Former Canadian MP David Kilgour speaks at a rally on Parliament Hill in Ottawa about his report into organ harvesting in China. (Matthew Hildebrand/The Epoch Times)
We all regret how some Europeans and their governments treated many African peoples over many years. What China’s party-state is doing in natural resource-rich nations today, has clear parallels with earlier colonial practices.
For context, I refer to the Economist’s Jan. 21 survey on state capitalism, which makes these points:
• State capitalism, going back to Japan in the 1950s and Germany in the 1870s, sees itself as an alternative to liberal capitalism by fusing the power of government with capitalism through such mechanisms as listing government-owned companies on international stock markets. The Chinese party-state is the largest shareholder in the country’s 150 largest companies and directs thousands of others.
The Economist quotes a central bank of China estimate that between the mid-1990s and 2008 some 16,000–18,000 Chinese officials and executives of state-owned companies “made off with a total of $123 billion.”

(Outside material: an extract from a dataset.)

after them.", "substrate": {"formula": "BaTiO3", "space_group": "P4mm", "lattice_lengths_A": [3.976, 3.976, 4.038], "face": "(100)", "cells_in_the_ending": 1, "outer_planes_before_relaxing": "TiO₂, BaO at 2.0 Å", "on_the_relaxed_bare_face": "each element's outermost atom lies at a depth of 0.0 Å for O, 0.1 Å for Ti and 1.9 Å for Ba", "hse06_gap_eV": 3.28, "r2scan_rvv10_gap_without_spin_orbit_coupling_eV": 2.21, "spin_orbit_coupling_included": true, "bare_ionisation_energy_eV": 7.45, "bare_electron_affinity_eV": 4.16}, "film": {"formula": "HfSi2", "space_group": "Cmcm", "lattice_lengths_A": [3.649, 14.542, 3.638], "face": "(010)", "cells_in_the_ending": 1, "outer_planes_before_relaxing": "Hf, Si at 0.8 Å, Si at 2.3 Å", "on_the_relaxed_bare_face": "each element's outermost atom lies at a depth of 0.0 Å for Si and 1.2 Å for Hf", "note": "The lattice lengths are the unstrained crystal's, and the bare levels the strained film's.", "bare_work_function_eV": 4.26}, "fit": "5 cells of HfSi₂(010) on 4 of BaTiO₃(100), with [10-2] along [010], in 64.2 Å² and 160 atoms; the film is strained by −1.0% and −2.3% in the plane and +1.6% along its normal", "values": {"electron_barrier_eV": 0.19, "hole_barrier_eV": 3.09, "work_of_separation_J_per_m2": 2.28, "shortest_distance_across_A": 2.11, "interface_dipole_eV": -0.09}, "standard_errors": {"work_of_separation_J_per_m2": 0.13, "electron_barrier_eV": 0.2, "hole_barrier_eV": 0.2, "interface_dipole_eV": 0.2, "shortest_distance_across_A": 0.18}, "definitions": {"electron_barrier_eV": "The substrate's conduction edge less the Fermi level.", "hole_barrier_eV": "The Fermi level less the substrate's valence edge.", "work_of_separation_J_per_m2": "The energy to part the interface into two relaxed slabs, with the film still strained.", "shortest_distance_across_A": "The shortest distance between an atom of the substrate and one of the film.", "interface_dipole_eV": "How far joining raises the film's levels against the substrate's, from where a common vacuum level puts them.", "standard_errors": "Rough allowances for tied endings, a field in a slab, charge in r²SCAN's bands or a semimetal's gap on the k-mesh. They aren't statistical, and leave out the method's own error."}, "search": ["the learned potential PET-MAD, with D3's dispersion, relaxed 48 placings of 6 pairs of endings, and has a work of separation of 2.34 J/m² for this one", "BaTiO₃ ends, before relaxing and in one cell of its face, in TiO₂, BaO at 2.0 Å", "HfSi₂ ends, before relaxing and in one cell of its face, in Hf, Si at 0.8 Å, Si at 2.3 Å"], "other_endings": ["in the same DFT with HfSi₂ ending in Si, Hf at 0.8 Å, Si₂ at 2.9 Å, which ranks 0.09 J/m² behind: electron barrier 0.25 eV, hole barrier 3.03 eV, dipole −0.08 eV and work of separation 2.02 J/m², with a bare work function of 4.34 eV for HfSi₂ and Si–O nearest across (its joined cell's furthest atom, of Si, moved 0.99 Å; less sure, for charge in r²SCAN's own bands)", "in the same DFT with BaTiO₃ ending in BaO, TiO₂ at 2.0 Å, which ranks 1.13 J/m² behind: electron barrier 0.10 eV, hole barrier 3.19 eV, dipole +3.62 eV and work of separation 1.15 J/m², with a bare ionisation energy of 3.83 eV for BaTiO₃ and Si–O nearest across (its joined cell's furthest atom, of Si, moved 1.97 Å; less sure, for charge in r²SCAN's own bands, a rearranged joined cell, a rearranged bare slab and the start of a reaction or of mixing)", "another pair of endings ties with the first, in this ranking or in the potential's alone, so its values could have come first"], "bonding": "shortest distance across 2.11 Å (Hf–O, the film's atom first); contacts within 1.17 times their covalent radii and 0.7 Å of both atoms' shortest: Hf–O 12.5 per nm² at 2.11–2.21 Å, Hf–Ti 6.2 per nm² at 2.85–2.88 Å, Si–Ti 6.2 per nm² at 3.05–3.08 Å", "structure": {"cell_A": [[7.952, 0.0, 0.0], [0.0, 8.076, 0.0], [0.0, 0.0, 46.08]], "symbols": "Ba O Ti O O Ba O Ti O O Ba O Ti O O Ba O Ti O O Ba O Ti O O Ba O Ti O O Ba O Ti O O Ba O Ti O O Ba O Ti O O Ba O Ti O O Ba O Ti O O Ba O Ti O O Ba O Ti O O Ba O Ti O O Ba O Ti O O Ba O Ti O O Ba O Ti O O Ba O Ti O O Ba O Ti O O Ba O Ti O O Si Si Hf Si Si Hf Si Si Hf Si Si Hf Si Si Hf Si Si Hf Si Si Hf Si Si Hf Si Si Hf Si Si Hf Si Si Hf Si Si Hf Si Si Hf Si Si Hf Si Si Hf Si Si Hf Si Si Hf Si Si Hf Si Si Hf Si Si Hf", "substrate_atoms": 100, "positions_from_the_learned_potential_A": [[0.01, 0.02, 6.79], [1.98, 1.97, 6.75], [2.0, 2.07, 8.64], [1.99, 3.97, 8.65], [7.94, 1.98, 8.66], [0.0, 0.01, 10.7], [1.99, 1.97, 10.69], [1.99, 2.09, 12.66], [1.99, 3.95, 12.66], [0.0, 1.97, 12.66], [0.0, 0.01, 14.65], [1.99, 1.97, 14.65], [1.99, 2.09, 16.63], [1.99, 3.95, 16.63], [0.0, 1.97, 16.63], [0.0, 0.01, 18.62], [1.99, 1.97, 18.62], [1.98, 2.08, 20.57], [2.0, 3.96, 20.62], [0.03, 2.0, 20.63], [7.95, 8.06, 22.41], [2.08, 2.0, 22.62], [2.17, 1.79, 24.56], [1.87, 3.85, 24.8], [0.09, 1.81, 24.58], [0.01, 4.06, 6.79], [1.98, 6.01, 6.75], [2.0, 6.11, 8.64], [1.99, 8.01, 8.65], [7.94, 6.02, 8.66], [0.0, 4.05, 10.7], [1.99, 6.01, 10.69], [1.99, 6.13, 12.66], [1.99, 7.99, 12.66], [0.0, 6.01, 12.66], [0.0, 4.05, 14.65], [1.99, 6.01, 14.65], [1.99, 6.13, 16.63], [1.99, 7.99, 16.63], [0.0, 6.01, 16.63], [0.0, 4.05, 18.62], [1.99, 6.01, 18.62], [2.01, 6.08, 20.56], [2.01, 7.98, 20.63], [7.93, 6.0, 20.63], [7.94, 4.03, 22.56], [1.99, 5.92, 22.63], [1.8, 5.81, 24.56], [1.81, 7.98, 24.55], [7.87, 6.22, 24.57], [3.99, 0.02, 6.79], [5.96, 1.97, 6.75], [5.98, 2.07, 8.64], [5.96, 3.97, 8.65], [3.97, 1.98, 8.66], [3.98, 0.01, 10.7], [5.96, 1.97, 10.69], [5.96, 2.09, 12.66], [5.96, 3.95, 12.66], [3.98, 1.97, 12.66], [3.98, 0.01, 14.65], [5.96, 1.97, 14.65], [5.96, 2.09, 16.63], [5.96, 3.95, 16.63], [3.98, 1.97, 16.63], [3.98, 0.01, 18.62], [5.96, 1.97, 18.62], [5.92, 2.09, 20.57], [5.96, 3.98, 20.61], [4.0, 1.99, 20.62], [3.98, 8.07, 22.56], [5.97, 2.09, 22.63], [6.16, 2.21, 24.58], [6.08, 4.18, 24.8], [4.14, 1.9, 24.78], [3.99, 4.06, 6.79], [5.96, 6.01, 6.75], [5.98, 6.11, 8.64], [5.96, 8.01, 8.65], [3.97, 6.02, 8.66], [3.98, 4.05, 10.7], [5.96, 6.01, 10.69], [5.96, 6.13, 12.66], [5.96, 7.99, 12.66], [3.98, 6.01, 12.66], [3.98, 4.05, 14.65], [5.96, 6.01, 14.65], [5.96, 6.13, 16.63], [5.96, 7.99, 16.63], [3.98, 6.01, 16.63], [3.98, 4.05, 18.62], [5.96, 6.01, 18.62], [5.95, 6.08, 20.56], [5.94, 8.0, 20.62], [3.96, 6.0, 20.62], [3.98, 4.02, 22.63], [5.87, 6.01, 22.63], [5.78, 6.23, 24.55], [6.15, 0.04, 24.55], [3.81, 6.13, 24.78], [0.79, 1.61, 39.33], [6.36, 0.8, 39.32], [7.15, 2.41, 37.16], [7.95,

• A culture of corruption permeates China’s economy today, with Transparency International ranking it far down its list at 75th place on its perceived corruption index for 2011. The Economist quotes a central bank of China estimate that between the mid-1990s and 2008 some 16,000–18,000 Chinese officials and executives of state-owned companies “made off with a total of $123 billion.” The survey concludes, “By turning companies into organs of the government, state capitalism simultaneously concentrates power and corrupts it.”

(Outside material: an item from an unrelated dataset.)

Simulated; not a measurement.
{"formula": "CoAs3", "space_group": "Im-3", "property": "the optical frequencies, with the atoms that move in each", "method": {"name": "lattice dynamics at Γ, starting from the crystal as relaxed in r²SCAN", "program": "our DFT code", "run_in": "r²SCAN", "as_run": ["Our DFT code calculated the vibrations at Γ by perturbation theory in r²SCAN, for the relaxed crystal."], "in_general": "The harmonic frequencies at the zone centre of the primitive cell are calculated in the ground state's own method and magnetic order, for a metal or an insulator. They leave out the longitudinal shift, anharmonicity and the rest of the zone, so they can't show that a crystal is stable. Against 15 or more crystals' measurements, r²SCAN's and HSE06's highest frequency was typically 2 or 3% off, more if soft. Our DFT code gives the force constants, or VASP the forces on displaced atoms, from which our own scripts take them. The scripts impose the crystal's symmetry and the acoustic sum rule, and find the modes."}, "notes": ["Our DFT code calculated the vibrations at Γ by perturbation theory in r²SCAN, for the relaxed crystal."], "structure": {"cell": {"a": 8.201}, "sites": [["Co", "8c", 0.25, 0.25, 0.25], ["As", "24g", 0, 0.1507, 0.3418]], "relaxed_in": "r²SCAN", "starting_structure": "a measured one from the Crystallography Open Database"}, "values": {"lowest_optical_vibration_at_Γ_in_cm⁻¹": 124, "highest_vibration_at_Γ_without_the_longitudinal_shift_in_cm⁻¹": 319}, "notes_on_the_results": {"notes": ["Optical vibrations at Γ in cm⁻¹, each with the element that has the largest share of its kinetic energy: 124 (×3, 98% As), 131 (×3, 100% As), 167 (65% As), 168 (×3, 86% As), 173 (×3, 100% As), 188 (×2, 62% As), 196 (×2, 100% As), 207 (×3, 90% As), 217 (×3, 100% As), 218 (100% As), 244 (×3, 63% As), 251 (×3, 100% As), 258 (100% As), 269 (×2, 100% As), 290 (×3, 79% Co), 299 (65% Co), 305 (×3, 62% Co), 311 (×2, 62% Co), 319 (×3, 75% Co). In a polar crystal these are the transverse frequencies.", "Each element's frequency in cm⁻¹, if one of its atoms moved in every primitive cell, all in step, with the other atoms held, as a root mean square over sites and directions: Co 275 and As 208. The root mean square of all the frequencies at Γ, with the three acoustic ones as zero, is 227 cm⁻¹."]}, "run_times": {"this_calculation": ["Our DFT code, r²SCAN DFPT Γ-point phonons with their ground state (16 atoms, 6×6×6 k-mesh): 15 min on 16 vCPUs (AMD EPYC)."]}}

Premier Wen Jiabao, China’s senior economic official, said on March 14, “Without the success of political structural reform, it is impossible for us to fully institute economic structural reform. The gains we have made … may be lost, new problems that have cropped up in China’s society cannot be fundamentally resolved and such [a] historical tragedy as the Cultural Revolution may happen again.” Wen has since courageously added that the state-controlled banks are a “monopoly” that must be broken.
Governance
Let’s look next at governance. “The Party” was published in 2010 by Richard McGregor, former China bureau chief for the Financial Times. It documents the continuing Party grip on the government, courts, media, and military. Among its observations:
• “Top leaders adhere to Marxism in their public statements, even as they depend on a ruthless private sector to create jobs. The Party preaches equality, while presiding over incomes as unequal as anywhere in Asia.” (Among the handpicked delegates at the recent National People’s Congress were 61 billionaires. The net worth of the 70 richest delegates added more to their wealth last year than the combined net worth of all 535 members of the U.S. Congress, President Obama, and his Cabinet, and the nine Supreme Court justices, according to Bloomberg News, Feb. 26, 2012).

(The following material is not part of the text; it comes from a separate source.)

0.6141, 0.8122], ["Zr", 0.2573, 0.7213, 0.4394], ["O", 0.6648, 0.9716, 0.601], ["O", 0.4862, 0.1546, 0.6205], ["O", 0.8034, 0.6312, 0.8248], ["Si", 0.5033, 0.3263, 0.7865], ["O", 0.1066, 0.3375, 0.596], ["O", 0.5391, 0.3651, 0.4203], ["Zr", 0.5288, 0.5076, 0.3875], ["Si", 0.2912, 0.5521, 0.743], ["O", 0.6559, 0.7361, 0.6579], ["Zr", 0.9651, 0.9418, 0.3387], ["O", 0.4387, 0.7859, 0.8758], ["Zr", 0.6518, 0.7091, 0.4979], ["O", 0.7766, 0.9069, 0.7115], ["O", 0.3333, 0.3092, 0.6444], ["O", 0.3873, 0.4705, 0.3409], ["O", 0.4808, 0.1159, 0.4318], ["O", 0.5338, 0.4315, 0.2497], ["O", 0.0061, 0.831, 0.4946], ["Zr", 0.5651, 0.0439, 0.6389], ["O", 0.4251, 0.5834, 0.6168], ["O", 0.5967, 0.6726, 0.2585], ["Zr", 0.2489, 0.7617, 0.6505], ["O", 0.4232, 0.0317, 0.7757], ["O", 0.6613, 0.0747, 0.6997], ["Si", 0.7103, 0.1809, 0.3541], ["Si", 0.4251, 0.8934, 0.5422], ["Si", 0.9351, 0.1965, 0.3944], ["O", 0.6602, 0.2893, 0.4828], ["O", 0.6253, 0.6883, 0.4202], ["O", 0.1864, 0.1793, 0.5683], ["O", 0.7626, 0.9885, 0.2466], ["O", 0.4225, 0.3145, 0.7376], ["Zr", 0.6907, 0.881, 0.3952], ["Si", 0.595, 0.2726, 0.4295], ["Zr", 0.358, 0.0505, 0.839], ["O", 0.2737, 0.9988, 0.2703], ["Zr", 0.0344, 0.1991, 0.7005], ["O", 0.6418, 0.0542, 0.3928], ["O", 0.5387, 0.5021, 0.676], ["O", 0.7069, 0.4301, 0.5732], ["Zr", 0.5292, 0.7618, 0.8236], ["O", 0.4192, 0.9927, 0.3472], ["Zr", 0.9379, 0.6489, 0.6539], ["Si", 0.7432, 0.5699, 0.5589], ["O", 0.9952, 0.0207, 0.6759], ["O", 0.8484, 0.3637, 0.7473], ["O", 0.2806, 0.6284, 0.6941], ["Si", 0.3352, 0.5165, 0.4899], ["Zr", 0.7331, 0.044, 0.7601], ["O", 0.476, 0.5915, 0.5108], ["O", 0.4266, 0.8721, 0.4266], ["O", 0.908, 0.3225, 0.5421], ["Si", 0.4012, 0.3868, 0.6933], ["O", 0.3063, 0.4438, 0.7089], ["O", 0.0139, 0.1914, 0.5168], ["O", 0.4536, 0.0117, 0.8873], ["Si", 0.7404, 0.3039, 0.7897], ["O", 0.8801, 0.6672, 0.5842], ["O", 0.9858, 0.604, 0.7911], ["O", 0.9183, 0.1571, 0.7529], ["O", 0.7717, 0.8556, 0.3321], ["O", 0.3498, 0.4704, 0.4342], ["Zr", 0.2425, 0.4942, 0.6333], ["O", 0.4066, 0.9121, 0.6901], ["Si", 0.6387, 0.5687, 0.2718], ["O", 0.6135, 0.2988, 0.7697], ["Si", 0.8937, 0.2101, 0.5058], ["Zr", 0.6287, 0.8386, 0.2806], ["O", 0.9438, 0.9287, 0.5919], ["O", 0.7151, 0.9233, 0.8208], ["Zr", 0.6104, 0.249, 0.5542], ["O", 0.7637, 0.0868, 0.5222], ["Si", 0.4511, 0.2826, 0.2568], ["O", 0.954, 0.6018, 0.8878], ["O", 0.6734, 0.6892, 0.7603], ["Zr", 0.1197, 0.7922, 0.7771], ["O", 0.2792, 0.7915, 0.7672], ["O", 0.8582, 0.2281, 0.3527], ["O", 0.1535, 0.4871, 0.7678], ["O", 0.1839, 0.9068, 0.8343], ["O", 0.6984, 0.8906, 0.4725], ["Zr", 0.343, 0.0485, 0.4972], ["Si", 0.4154, 0.9086, 0.7503], ["O", 0.6453, 0.135, 0.3016], ["O", 0.0931, 0.9089, 0.7355], ["Si", 0.0784, 0.8584, 0.4415], ["O", 0.2184, 0.0362, 0.6583], ["Zr", 0.8187, 0.9529, 0.6298], ["O", 0.1016, 0.7792, 0.6208], ["O", 0.7139, 0.166, 0.8039], ["O", 0.083, 0.2856, 0.3834], ["O", 0.968, 0.8295, 0.2864], ["O", 0.303, 0.8509, 0.5075], ["O", 0.1144, 0.75, 0.4305], ["Si", 0.2576, 0.118, 0.2856], ["Si", 0.122, 0.0285, 0.7005], ["Si", 0.7412, 0.76, 0.7095], ["O", 0.7423, 0.6114, 0.5026], ["O", 0.516, 0.2037, 0.2373], ["O", 0.6337, 0.5928, 0.584], ["O", 0.2686, 0.6008, 0.4868], ["O", 0.3935, 0.8733, 0.6012], ["O", 0.233, 0.6043, 0.3835], ["Zr", 0.2404, 0.4513, 0.3751], ["Si", 0.6773, 0.9369, 0.5344], ["O", 0.0568, 0.3795, 0.679], ["O", 0.7734, 0.6069, 0.2474], ["Zr", 0.4607, 0.0435, 0.2766], ["O", 0.4876, 0.8933, 0.2507], ["O", 0.8954, 0.233, 0.447], ["O", 0.2302, 0.9939, 0.5577], ["O", 0.5567, 0.8334, 0.3466], ["O", 0.6809, 0.2806, 0.3823], ["Zr", 0.9053, 0.3119, 0.616], ["O", 0.3982, 0.2174, 0.3134], ["H", 0.8458, 0.6836, 0.2604], ["H", 0.047, 0.845, 0.2724], ["H", 0.7703, 0.0707, 0.2468], ["H", 0.4472, 0.8533, 0.2198], ["H", 0.9499, 0.6658, 0.9073], ["H", 0.4295, 0.8576, 0.8853], ["H", 0.7807, 0.924, 0.8405], ["H", 0.5363, 0.0599, 0.9013]]}, "definitions": "The barrier for holes is the channel's valence edge less the insulator's, and that for electrons is the insulator's conduction edge less the channel's. By our own rule, the glass's valence edge passes over one filled level for every 20 anions, which in oxides usually puts it 0.2 to 0.7 eV under the highest, and with nitrogen can put it further. Its conduction edge passes over up to as many empty levels that are spread over fewer than ten atoms.", "run_times": ["r²SCAN and HSE06 on the channel in our DFT code, 2 runs (3 to 12 atoms): 17 to 235 s each on 16 vCPUs (AMD EPYC, Intel Xeon).", "melt, quench and vibrations of the glass with PET-MAD, 6 runs (108 atoms): 3,154 to 3,234 s each on 4 vCPUs (AMD EPYC).", "r²SCAN relaxation of the glass in our DFT code, 6 runs (108 atoms): 109 to 678 s each on 16 vCPUs (AMD EPYC, Intel Xeon).", "levels of the glass in our DFT code, once with HSE06 and twice with dielectric-dependent PBE0, 6 runs (108 atoms): 219 to 726 s each on 16 vCPUs (AMD EPYC, Intel Xeon).", "melt and quench of the film with PET-MAD, 16 runs (156 atoms): 1,976 to 2,989 s each on 4 vCPUs (AMD EPYC).", "relaxation of the sheet on the film with PET-MAD and D3, 16 runs (192 atoms): 530 to 849 s each on 4 vCPUs (AMD EPYC).", "r²SCAN+rVV10 relaxation of the stack in our DFT code, 16 runs (192 atoms): 101 to 195 s each on 16 vCPUs (AMD EPYC, Intel Xeon)."]}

• “[The Party] has eradicated or emasculated political rivals; eliminated the autonomy of the courts and press; restricted religion and civil society; denigrated rival versions of nationhood; centralized political power; established extensive networks of security police; and dispatched dissidents to labor camps.”
At a recent conference on Tibet in Ottawa, addressed by His Holiness the Dalai Lama, with parliamentarians from about 30 countries participating, points were made by a number of China experts. I’ll mention only a few:
• Public anger about social, political, and economic conditions across China is growing, with 180,000 public protests reported during 2011 alone. One-party authoritarian governance has no democratic legitimacy; the so-called “performance legitimacy” will disappear overnight if the economy stalls, probably precipitated by a burst housing bubble. Dealing effectively with government corruption requires multiparty democracy, independent judges, and the rule of law.
• All of the candidates for membership on the Standing Committee of the Party, including President-designate Xi Jinping, suffered during Mao’s Cultural Revolution. They know that all modern societies are democracies and that Premier Wen is correct that without political reform China faces a dead end. The self-explosion of Bo Xilai and others demonstrated for the world the flaws of political Leninism.